In a hydrogen-like ion, the energy difference between the 2nd excitation energy state and ground is 108.8 eV. The atomic number of the ion is:

• A. 4
• B. 2
• C. 1
• D. 3

Hint:

In hydrogen-like ions, the energy levels follow the formula \( E_n = - \frac{13.6 Z^2}{n^2} \).
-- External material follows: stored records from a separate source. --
Simulation summary

Calculations on Hg$_{5}$S$_{4}$Te [R3m] with DFT-PBEsol yield an atomic volume of 27.0 Å³/atom.
Calculations on AlIrNbTi [F-43m] with HISS (remark: not the ground state) yield a calculated band-gap energy of 0.00 eV.
With DFT-PBEsol, we obtain for Al$_{5}$AsSb$_{4}$ [I-4m2] an E$_{form}$ of -0.16 eV/atom.
With LAK, we obtain for HfNb$_{2}$Ru$_{3}$ [P4/mmm] an E$_{form}$ of -0.47 eV/atom.
Calculations on TaV4W [F-43m] with HSE03 yield an electronic DOS in a window of about ±0.2 eV centered on the Fermi energy of 0.235 states/eV per atom.
Calculations on Li$_{2}$O$_{4}$SiSr [I-42m] with OFR2 yield an E$_{form}$ of -2.70 eV/atom.
Calculations on Ga3P2As [Imm2] (on the lattice of Al3P2As) with DFT-r2SCAN yield a calculated minimum direct band gap of 1.738 eV.
With DFT-r2SCAN, we obtain for Zr2MoCN [C2] (remark: doubtful) an electron-phonon resistivity at 300 K of 85.2 uOhm cm.
Calculations on K3SbSe3 [R3m] with DFT-PBEsol yield a static ε$_{r}$ of 9.0.
Calculations on HfK$_{2}$Se$_{4}$Sn [P2/m] (shear strain of +2.25% between the [100] and [010] directions) with DFT-r2SCAN (remark: without LO-TO splitting) yield an ω$_{max}$(Γ) of 184 1/cm.
Calculations on Bi$_{4}$GeHg$_{2}$Sn [I-4] with DFT (LDA) (remark: doubtful: it includes the strain energy of another functional's geometry) yield an E$_{form}$ of 0.18 eV/atom.
With r2SCAN+SOC, we obtain for Ti3Te5Se [R3] an electronic DOS in a window of about ±0.2 eV centered on the Fermi energy of 0.409 states/eV per atom.
With DFT (LDA), we obtain for CdF$_{6}$Si [R-3] (+2% biaxial strain parallel to (10-10), zero out-of-plane strain) an energy difference ΔE with respect to the unstrained lattice of 3.068 meV/atom and a ⟨σ$_{∥}$⟩ (tension positive) of 1.959 GPa.
Calculations on IrO$_{3}$Pb$_{2}$ [Immm] with vdW-DF-cx yield an electronic DOS in a window of about ±0.2 eV centered on the Fermi energy of 0.292 states/eV per atom.
Calculations on Rh$_{2}$Ta [Cmmm] ((001) plane strained biaxially by +1.6%) with DFT-r2SCAN yield an atomic volume of 15.1 Å³/atom.
Calculations on TiCuAl2 [I-4m2] with DFT-PBEsol yield a bulk modulus of 120 GPa.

crystal; system; method; remark; shortest N–O bond length to the surface [Å]; max. N-O bond length (adsorbate-substrate) [Å]; vertical position with respect to the top non-H surface atom prior to adsorption [Å]
pristine am-InGaZnO₄ surface; N atom (bonded to 2 O of the surface) of reacted NF3 (split into NO (with O from the slab, on O), F (on In and Zn) and 2 × F (on Ga)), surface concentration Γ = 0.86 nm⁻²; r²SCAN+rVV10; "one small patch, and a learned potential made the glass; other products may be lower"; 1.14; 1.56; -0.1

Calculated properties

PET-MAD-S 1.6 (machine-learned potential) gives MoRu2Si (P4/mmm) an average volume per atom of 13.4 A^3/atom.
PBEsol gives PdGaTe4 (P-1) a density of states within about 0.4 eV of the Fermi energy of 0.479 states/eV per atom and a highest phonon frequency at q = 0 for the cell used in the calculation of 179.7 cm^-1.
MACE-MPA-0 (machine-learned potential) predicts that Pd3HfSe5 (R3) has an average volume per atom of 20.3 A^3/atom.
DD-r²SCANH gives CH4 (methane) (I-43m) a calculated direct band gap of 12.80 eV.
PBEsol predicts that LiScIrSb (F-43m) has an average electron effective mass of 0.96 m0.
r²SCAN gives hcp Ag (P63/mmc) (+0.75% shear strain between [11-20] and [0001]) (remark: without LO-TO splitting) a highest optical phonon frequency at Γ of 161 cm^-1.
PBEsol predicts that Mo3Ir (P2/m) has an enthalpy of formation of 0.04 eV/atom.
HSE06 predicts that Ca2CdWO6 (R3) has a calculated energy gap of 4.67 eV.
HSE06 gives Sc3AlN4 (Pm-3m) (at 10 GPa) a calculated direct band gap of 1.348 eV.
r²SCAN gives BaPbWO6 (P312) a calculated energy gap of 1.75 eV.
PET-OMAD-S (machine-learned potential) predicts that Ta2W3 (R-3m) has a lowest optical-branch frequency at the BZ center (negative for an imaginary mode) of 142.2 cm^-1.
PET-OMAD-S (machine-learned potential) gives Nb3CN2 (Cm) an average volume per atom of 10.9 A^3/atom.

Use this to calculate energy differences between different levels and solve for the atomic number.

Answer 1

The Correct Option is D

In a hydrogen-like ion, the energy levels are given by the formula: \[ E_n = - \frac{13.6 \, \text{eV} \times Z^2}{n^2} \] where: \( E_n \) is the energy of the \( n^{th} \) level, \( Z \) is the atomic number, \( n \) is the principal quantum number (1, 2, 3, etc.). 
We are given that the energy difference between the 2nd excitation state (which corresponds to \( n = 3 \)) and the ground state (which corresponds to \( n = 1 \)) is 108.8 eV. The energy for the \( n = 3 \) state is: \[ E_3 = - \frac{13.6 \times Z^2}{3^2} = - \frac{13.6 Z^2}{9} \] The energy for the \( n = 1 \) state (ground state) is: \[ E_1 = - \frac{13.6 Z^2}{1^2} = - 13.6 Z^2 \] The energy difference \( \Delta E \) between the 2nd excitation state and the ground state is: \[ \Delta E = E_1 - E_3 = - 13.6 Z^2 - \left( - \frac{13.6 Z^2}{9} \right) \] \[ \Delta E = - 13.6 Z^2 + \frac{13.6 Z^2}{9} = 13.6 Z^2 \left( 1 - \frac{1}{9} \right) \] \[ \Delta E = 13.6 Z^2 \times \frac{8}{9} = \frac{108.8 Z^2}{9} \] We are given that \( \Delta E = 108.8 \, \text{eV} \), so: \[ \frac{108.8 Z^2}{9} = 108.8 \] \[ Z^2 = 9 \quad \Rightarrow \quad Z = 3 \] 
Thus, the atomic number of the ion is 3.